# What you should do
Below are some records. Return exactly the lines from the one containing "silver rhodium chloride" through the one containing "zinc gallium selenide", both included, and only those.

# Collected data
{"formula": "strontium platinum oxide (Sr2PtO4)", "sg": "Cmmm", "xc": "WC", "calculated minimum direct band gap [eV]": 1.088}
{"formula": "Ti2N2O", "sg": "I4/mmm", "case": "constrained to the Zr2N2O lattice", "xc": "rSCAN", "calculated minimum direct band gap [eV]": 1.369}
{"formula": "strontium tin sulfide (SrSnS2)", "sg": "Pm", "case": "constrained to the SrGeS2 lattice", "xc": "ωB97X", "calculated minimum direct band gap [eV]": 4.948}
{"formula": "cesium lithium platinum fluoride (CsLiPtF6)", "sg": "P312", "case": "constrained to the RbLiPtF6 lattice", "xc": "DFT-HSE06", "calculated minimum direct band gap [eV]": 4.981}
{"formula": "indium aluminum molybdenum oxide (InAlMo2O8)", "sg": "P-3m1", "case": "ε_biax = +0.5% in the (0001) plane", "xc": "DD-r2SCANH", "calculated minimum direct band gap [eV]": 5.246}
{"formula": "GaGeTe", "sg": "C2/m", "case": "+1.5% uniaxial strain along [100]", "xc": "DFT-HSE06", "calculated minimum direct band gap [eV]": 0.734}
{"formula": "Ge4F4I3Br", "sg": "Cm", "xc": "DFT-HSE06", "calculated minimum direct band gap [eV]": 3.420}
{"formula": "NaCaCoH6", "sg": "F-43m", "xc": "DFT (LDA)", "calculated minimum direct band gap [eV]": 1.819}
{"formula": "sodium copper oxide (Na5CuO4)", "sg": "C2/m", "xc": "r2SCAN+D3(BJ)", "calculated minimum direct band gap [eV]": 1.272}
{"formula": "orthorhombic tridymite (SiO2)", "sg": "C222_1", "case": "ε_biax = -2% in the (100) plane", "experimental value": "unstrained SiO2 (P42/mnm): optical gap = 8.75 eV (single crystal, 290 K, optical absorption threshold)", "xc": "DFT-r2SCAN", "calculated minimum direct band gap [eV]": 6.429}
{"formula": "BaSi6N8O", "sg": "Imm2", "case": "under an applied pressure of 9 GPa", "xc": "DFT-HSE06", "calculated minimum direct band gap [eV]": 5.740}
{"formula": "alpha-PbO", "sg": "P4/nmm", "case": "+0.8% uniaxial strain along [100]", "experimental value": "unstrained PbO (P4/nmm): smallest direct gap = 2.84 eV (300 K, optical absorption)", "xc": "CAM-B3LYP", "calculated minimum direct band gap [eV]": 5.916}
{"formula": "HgZn4Te4S", "sg": "I-4", "xc": "r2SCAN+rVV10", "calculated minimum direct band gap [eV]": 1.252}
{"formula": "cesium silver rhodium chloride (CsAg2RhCl6)", "sg": "R-3", "xc": "DD-RSH-CAM", "calculated minimum direct band gap [eV]": 5.356}
{"formula": "potassium sodium lithium selenide (K2NaLiSe2)", "sg": "P-4m2", "xc": "AK13", "calculated minimum direct band gap [eV]": 5.806}
{"formula": "zirconium tin selenide (ZrSn2Se6)", "sg": "C2/m", "xc": "DFT-HSE06", "calculated minimum direct band gap [eV]": 1.006}
{"formula": "InAlAsSb", "sg": "Pmm2", "case": "ε_biax = -3.6% in the (100) plane", "xc": "DFT-HSE06", "calculated minimum direct band gap [eV]": 0.967}
{"formula": "ordered ZnSe0.5Te0.5", "sg": "R3m", "case": "ε_biax = +1% in the (0001) plane", "experimental value": "unstrained ZnSe0.5Te0.5 (alloy, F-43m): band gap = 2.3 eV", "xc": "DFT (LDA)", "calculated minimum direct band gap [eV]": 0.356}
{"formula": "TiTeHBr", "sg": "R3m", "case": "constrained to the ZrTeHBr lattice", "xc": "rVV10", "calculated minimum direct band gap [eV]": 1.120}
{"formula": "3R-MoS2", "xc": "DFT-HSE06", "calculated minimum direct band gap [eV]": 2.158}
{"formula": "cesium zinc gallium selenide (CsZn2GaSe4)", "sg": "I222", "xc": "DFT-PBEsol", "calculated minimum direct band gap [eV]": 1.697}
{"formula": "fluorite-type SrCl2", "sg": "Fm-3m", "experimental value": "band gap = 7.5 eV (Cl K and L2)", "xc": "GW (G₀W₀@LDA)", "calculated minimum direct band gap [eV]": 7.944}
{"formula": "BaCdOPo", "sg": "P6_3mc", "case": "+2.25% biaxial strain parallel to (10-10), zero out-of-plane strain", "xc": "DD-RSH-CAM", "remark": "doubtful: the k-mesh, or the interpolation on it, may be too coarse", "calculated minimum direct band gap [eV]": 1.365}
{"formula": "barium tin oxide (Ba2SnO4)", "sg": "Fddd", "xc": "r2SCANh", "calculated minimum direct band gap [eV]": 4.085}
{"formula": "CdPb5Se6", "sg": "C2/m", "xc": "DFT-r2SCAN", "calculated minimum direct band gap [eV]": 1.090}
{"formula": "Cs2BiOF5", "sg": "I4mm", "case": "constrained to the Cs2SbOF5 lattice", "xc": "GW (G₀W₀@HSE06)", "calculated minimum direct band gap [eV]": 5.689}
{"formula": "ordered InSe2.5S0.5", "sg": "P1", "case": "[001] axis strained uniaxially by +1%", "xc": "HSE06+D3(BJ)", "calculated minimum direct band gap [eV]": 1.476, "energy difference ΔE with respect to the unstrained lattice [meV atom⁻¹]": 0.270, "uniaxial stress σ (positive in tension) [GPa]": 0.315}
{"formula": "NaHS", "sg": "P2_1/m", "case": "constrained to the NaHSe lattice", "xc": "CAM-B3LYP", "calculated minimum direct band gap [eV]": 6.799}
{"formula": "MgY2SiO6", "sg": "I4/m", "xc": "DFT (LDA)", "calculated minimum direct band gap [eV]": 3.654}
{"formula": "half-Heusler LiMgBi", "sg": "F-43m", "experimental value": "band gap = 0.4 eV (antifluorite type)", "xc": "DFT (LDA)", "calculated minimum direct band gap [eV]": 0.671}
{"formula": "MgCd5Se4Te2", "sg": "P31m", "case": "constrained to the MgZn5Se4Te2 lattice", "xc": "B3PW91", "calculated minimum direct band gap [eV]": 2.332}
{"formula": "ordered Cs0.6Li0.4I", "sg": "Imm2", "xc": "B3PW91", "calculated minimum direct band gap [eV]": 5.056}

# Task solution
{"formula": "cesium silver rhodium chloride (CsAg2RhCl6)", "sg": "R-3", "xc": "DD-RSH-CAM", "calculated minimum direct band gap [eV]": 5.356}
{"formula": "potassium sodium lithium selenide (K2NaLiSe2)", "sg": "P-4m2", "xc": "AK13", "calculated minimum direct band gap [eV]": 5.806}
{"formula": "zirconium tin selenide (ZrSn2Se6)", "sg": "C2/m", "xc": "DFT-HSE06", "calculated minimum direct band gap [eV]": 1.006}
{"formula": "InAlAsSb", "sg": "Pmm2", "case": "ε_biax = -3.6% in the (100) plane", "xc": "DFT-HSE06", "calculated minimum direct band gap [eV]": 0.967}
{"formula": "ordered ZnSe0.5Te0.5", "sg": "R3m", "case": "ε_biax = +1% in the (0001) plane", "experimental value": "unstrained ZnSe0.5Te0.5 (alloy, F-43m): band gap = 2.3 eV", "xc": "DFT (LDA)", "calculated minimum direct band gap [eV]": 0.356}
{"formula": "TiTeHBr", "sg": "R3m", "case": "constrained to the ZrTeHBr lattice", "xc": "rVV10", "calculated minimum direct band gap [eV]": 1.120}
{"formula": "3R-MoS2", "xc": "DFT-HSE06", "calculated minimum direct band gap [eV]": 2.158}
{"formula": "cesium zinc gallium selenide (CsZn2GaSe4)", "sg": "I222", "xc": "DFT-PBEsol", "calculated minimum direct band gap [eV]": 1.697}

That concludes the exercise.